All $$3$$ boys have to be in different groups. Then we have $$3$$ choices which boy is in a group of $$4$$ and $$\binom7{3,2,2}=210$$ ways to choose girls for the groups (assuming the groups are unlabelled), for a total of $$3\cdot210=630$$.

Since groups are unlabeled 3 boys can be distributed only in 1 way and as 7 girls to be distributed as 2,2,3 into groups hence only 2 of the group be treated like identical groups. = 630 For more similar to this there is question in other forum link is https://www.mathsdiscussion.com/forum/topic/permutations-and-combinations-2/?part=1#postid-73

• Your answer is incorrect since it matters which boy is in the group of four people. – N. F. Taussig Jan 1 '20 at 16:47
• What is Number of ways 52 playing cards be divided into 4 parts of 15,15,15 and 7 . – mathsdiscussion.com Jan 1 '20 at 17:04
• That is not an analogous problem since the groups are distinguished by which boy is in the group with four people. – N. F. Taussig Jan 1 '20 at 17:05
• In a question it is mentioned that groups are unmarked.

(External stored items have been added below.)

Computed values

| crystal | space group | system | functional | remark | result |
|---|---|---|---|---|---|
| MgZn4S3Se2 | Imm2, no. 44 | - | DFT-PBEsol | - | Hill shear modulus 27.30 GPa; VRH Young's modulus 72.27 GPa; VRH Poisson's ratio 0.324; polycrystalline longitudinal elastic wave velocity v_l 4.963 km/s; transverse wave speed c_T in a polycrystalline solid 2.534 km/s |
| ordered Ta0.2Nb0.8Ru | P2/m, no. 10 | - | PET-OMat-S (machine-learned potential) | - | Hill shear modulus 79.46 GPa; VRH Young's modulus 213.7 GPa; VRH Poisson's ratio 0.344; polycrystalline longitudinal elastic wave velocity v_l 5.541 km/s; transverse wave speed c_T in a polycrystalline solid 2.699 km/s; θ_D from elastic constants 357.5 K |
| Ge2BiSbTe5 | P1, no. 1 | - | PET-MAD-S 1.6 (machine-learned potential) | - | Hill shear modulus 14.99 GPa; VRH Young's modulus 36.99 GPa; VRH Poisson's ratio 0.234; polycrystalline longitudinal elastic wave velocity v_l 2.630 km/s; transverse wave speed c_T in a polycrystalline solid 1.549 km/s; θ_D from elastic constants 159.5 K |
| Fe7InAl4 | P-3m1, no. 164 | - | MACE-MPA-0 (machine-learned potential) | - | Hill shear modulus 68.11 GPa; VRH Young's modulus 176.8 GPa; elastic modulus C11 267.4 GPa; elastic modulus C12 94.54 GPa; elastic modulus C13 80.48 GPa; elastic modulus C33 268.4 GPa |
| Ti4FeCo3 | I4/mmm, no. 139 | 50% unlike-species pairs, I4/mmm ordering | EAM (force field) | - | Hill shear modulus 37.08 GPa; VRH Young's modulus 101.8 GPa; max. Γ phonon freq. (computed cell) 307.7 cm⁻¹; ΔE relative to the P4/mmm configuration -4.198 meV atom⁻¹; VRH Poisson's ratio 0.372; polycrystalline longitudinal elastic wave velocity v_l 5.406 km/s |
| VCrIr10 | Imm2, no. 44 | - | PET-OMat-S (machine-learned potential) | - | Hill shear modulus 158.3 GPa; VRH Young's modulus 409.1 GPa; VRH Poisson's ratio 0.292; polycrystalline longitudinal elastic wave velocity v_l 5.220 km/s; transverse wave speed c_T in a polycrystalline solid 2.827 km/s; θ_D from elastic constants 388.3 K |
| Ga2Al4As3Sb3 | P3m1, no. 156 | - | DFT-PBEsol | - | Hill shear modulus 31.62 GPa; VRH Young's modulus 80.46 GPa; elastic modulus C11 104.3 GPa; elastic modulus C12 38.35 GPa; elastic modulus C13 31.58 GPa; elastic modulus C33 118.3 GPa |
| Mo2W7 | P-3m1, no. 164 | - | PET-OMat-S (machine-learned potential) | - | Hill shear modulus 137.6 GPa; VRH Young's modulus 355.5 GPa; elastic modulus C11 463.7 GPa; elastic modulus C12 190.5 GPa; elastic modulus C13 198.0 GPa; elastic modulus C33 457.8 GPa |
| Mo2NiCo | P4/mmm | - | MACE-MPA-0 (machine-learned potential) | - | Hill shear modulus 94.52 GPa; VRH Young's modulus 251.6 GPa; elastic modulus C11 318.5 GPa; elastic modulus C12 231.9 GPa; elastic modulus C13 183.4 GPa; elastic modulus C33 400.1 GPa |
| Ca2MgPt4Ge3 | P-4m2, no. 115 | - | MACE-MPA-0 (machine-learned potential) | - | Hill shear modulus 21.68 GPa; VRH Young's modulus 60.16 GPa; elastic modulus C11 111.3 GPa; elastic modulus C12 58.76 GPa; elastic modulus C13 91.32 GPa; elastic modulus C33 138.2 GPa |
| zinc metagermanate (ZnGeO3) | Amm2, no. 38 | - | DFT-PBEsol | - | Hill shear modulus 37.17 GPa; VRH Young's modulus 99.13 GPa; VRH Poisson's ratio 0.334; polycrystalline longitudinal elastic wave velocity v_l 5.868 km/s; transverse wave speed c_T in a polycrystalline solid 2.933 km/s; θ_D from elastic constants 403.6 K |
| Au4NiGa | Cmmm, no. 65 | - | MACE-MPA-0 (machine-learned potential) | - | Hill shear modulus 24.74 GPa; VRH Young's modulus 69.76 GPa; VRH Poisson's ratio 0.410; polycrystalline longitudinal elastic wave velocity v_l 3.228 km/s; transverse wave speed c_T in a polycrystalline solid 1.263 km/s; θ_D from elastic constants 167.9 K |
| BaCdS2O8 | R-3, no. 148 | - | MACE-MPA-0 (machine-learned potential) | - | Hill shear modulus 22.75 GPa; VRH Young's modulus 58.35 GPa; elastic modulus C11 85.90 GPa; elastic modulus C12 33.08 GPa; elastic modulus C13 33.91 GPa; elastic modulus C33 47.15 GPa |
| ZrGeSi4N8 | I-4, no. 82 | - | PET-OMat-S (machine-learned potential) | doubtful: the cell is unstable against strain in DFT | Hill shear modulus 79.46 GPa; VRH Young's modulus 211.1 GPa; elastic modulus C11 276.3 GPa; elastic modulus C12 214.1 GPa; elastic modulus C13 164.5 GPa; elastic modulus C33 233.4 GPa |
| IrCo6Pt | P-6m2, no. 187 | - | DFT-PBEsol | - | Hill shear modulus 114.0 GPa; VRH Young's modulus 295.4 GPa; elastic modulus C11 385.1 GPa; elastic modulus C12 183.5 GPa; elastic modulus C13 143.8 GPa; elastic modulus C33 464.5 GPa |
| Nb3SnC | Cmcm, no. 63 | - | PET-OMat-S (machine-learned potential) | - | Hill shear modulus 58.96 GPa; VRH Young's modulus 157.5 GPa; VRH Poisson's ratio 0.335; polycrystalline longitudinal elastic wave velocity v_l 5.377 km/s; transverse wave speed c_T in a polycrystalline solid 2.676 km/s; θ_D from elastic constants 351.1 K |
| LaTiP2 | R-3m, no. 166 | - | PET-MAD-S 1.6 (machine-learned potential) | - | Hill shear modulus 64.16 GPa; VRH Young's modulus 155.6 GPa; elastic modulus C11 163.6 GPa; elastic modulus C12 41.83 GPa; elastic modulus C13 59.22 GPa; elastic modulus C33 166.5 GPa |
| B4P3As | P3m1, no. 156 | - | PET-OMat-S (machine-learned potential) | - | Hill shear modulus 144.3 GPa; VRH Young's modulus 327.3 GPa; elastic modulus C11 356.2 GPa; elastic modulus C12 61.29 GPa; elastic modulus C13 26.18 GPa; elastic modulus C33 400.2 GPa |
| Y2Zr2Rh3 | R-3m | - | MACE-MPA-0 (machine-learned potential) | - | Hill shear modulus 30.69 GPa; VRH Young's modulus 83.19 GPa; elastic modulus C11 147.8 GPa; elastic modulus C12 83.92 GPa; elastic modulus C13 78.59 GPa; elastic modulus C33 104.8 GPa |
| FeIr2Co | Pmmn, no. 59 | - | PET-OMat-S (machine-learned potential) | - | Hill shear modulus 128.0 GPa; VRH Young's modulus 305.7 GPa; VRH Poisson's ratio 0.194; polycrystalline longitudinal elastic wave velocity v_l 4.528 km/s; transverse wave speed c_T in a polycrystalline solid 2.789 km/s; θ_D from elastic constants 393.8 K |
| HgCd4Se2Te3 | R3m, no. 160 | - | Stillinger-Weber (force field) | - | Hill shear modulus 21.75 GPa; VRH Young's modulus 56.43 GPa; elastic modulus C11 77.60 GPa; elastic modulus C12 31.82 GPa; elastic modulus C13 29.49 GPa; elastic modulus C33 81.35 GPa |
| YAgAl | P6_3/mmc, no. 194 | - | PET-OMat-S (machine-learned potential) | - | Hill shear modulus 35.42 GPa; VRH Young's modulus 91.18 GPa; elastic modulus C11 143.6 GPa; elastic modulus C12 52.98 GPa; elastic modulus C13 48.99 GPa; elastic modulus C33 80.69 GPa |
| GaAl4BSb6 | P3m1, no. 156 | - | PET-OMAD-S (machine-learned potential) | - | Hill shear modulus 28.79 GPa; VRH Young's modulus 73.41 GPa; elastic modulus C11 93.96 GPa; elastic modulus C12 33.45 GPa; elastic modulus C13 31.15 GPa; elastic modulus C33 111.1 GPa |
| Pd6SbTe2 | I4mm, no. 107 | - | PET-OMat-S (machine-learned potential) | - | Hill shear modulus 20.79 GPa; VRH Young's modulus 57.91 GPa; elastic modulus C11 114.8 GPa; elastic modulus C12 64.84 GPa; elastic modulus C13 83.00 GPa; elastic modulus C33 127.8 GPa |
| ReSTe | F-43m, no. 216 | - | DFT-PBEsol | - | Hill shear modulus 46.51 GPa; VRH Young's modulus 117.2 GPa; elastic modulus C11 134.7 GPa; elastic modulus C12 54.32 GPa; elastic modulus C44 51.28 GPa; VRH Poisson's ratio 0.259 |
| Re5Ga | Cmmm, no. 65 | - | MACE-MPA-0 (machine-learned potential) | - | Hill shear modulus 37.94 GPa; VRH Young's modulus 108.6 GPa; VRH Poisson's ratio 0.431; polycrystalline longitudinal elastic wave velocity v_l 4.131 km/s; transverse wave speed c_T in a polycrystalline solid 1.436 km/s; θ_D from elastic constants 196.8 K |
| In2GeF6 | C2/m, no. 12 | - | PET-OMat-S (machine-learned potential) | - | Hill shear modulus 6.99 GPa; VRH Young's modulus 18.23 GPa; VRH Poisson's ratio 0.304; polycrystalline longitudinal elastic wave velocity v_l 2.447 km/s; transverse wave speed c_T in a polycrystalline solid 1.298 km/s; θ_D from elastic constants 163.3 K |
| Ga6BAs7 | R3m, no. 160 | - | PET-MAD-S 1.6 (machine-learned potential) | - | Hill shear modulus 44.53 GPa; VRH Young's modulus 110.0 GPa; elastic modulus C11 131.3 GPa; elastic modulus C12 39.14 GPa; elastic modulus C13 32.23 GPa; elastic modulus C33 151.9 GPa |
| Co3CuAl2 | P3m1, no. 156 | - | EAM (force field) | doubtful: it relaxed to a cell whose proportions differ from the given one's by over 8% | Hill shear modulus 35.02 GPa; VRH Young's modulus 92.91 GPa; elastic modulus C11 147.2 GPa; elastic modulus C12 64.68 GPa; elastic modulus C13 51.97 GPa; elastic modulus C33 172.2 GPa |
| AlMo3 | Fm-3m | - | EAM (force field) | - | Hill shear modulus 75.12 GPa; VRH Young's modulus 196.7 GPa; elastic modulus C11 271.9 GPa; elastic modulus C12 121.9 GPa; elastic modulus C44 75.20 GPa; VRH Poisson's ratio 0.309 |
| BiTiO3 | P6_3/mmc, no. 194 | - | SevenNet-0 (machine-learned potential) | - | Hill shear modulus 28.10 GPa; VRH Young's modulus 79.20 GPa; elastic modulus C11 173.3 GPa; elastic modulus C12 149.8 GPa; elastic modulus C13 118.5 GPa; elastic modulus C33 189.0 GPa |
| Na5HF4 | C2/m | - | PET-MAD-S 1.6 (machine-learned potential) | - | Hill shear modulus 31.54 GPa; VRH Young's modulus 75.93 GPa; VRH Poisson's ratio 0.204; polycrystalline longitudinal elastic wave velocity v_l 5.729 km/s; transverse wave speed c_T in a polycrystalline solid 3.495 km/s; θ_D from elastic constants 497.2 K |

Hence 3 boy can be distributed into 3 unmarked groups in 1 way now groups becomes distinct and of which two will be like identical as number of girls will be equal in two of the group. – mathsdiscussion.com Jan 1 '20 at 17:10
• The group of four is distinguished by its size. – N. F. Taussig Jan 1 '20 at 17:12

Choose 1 boy from 3, the 2 girls from 7 and 2 girls from 5 and then 3 girls from the 3 left.

So, total combinations: $$^3C_1 \times ^7C_2 \times ^5C_2 =630$$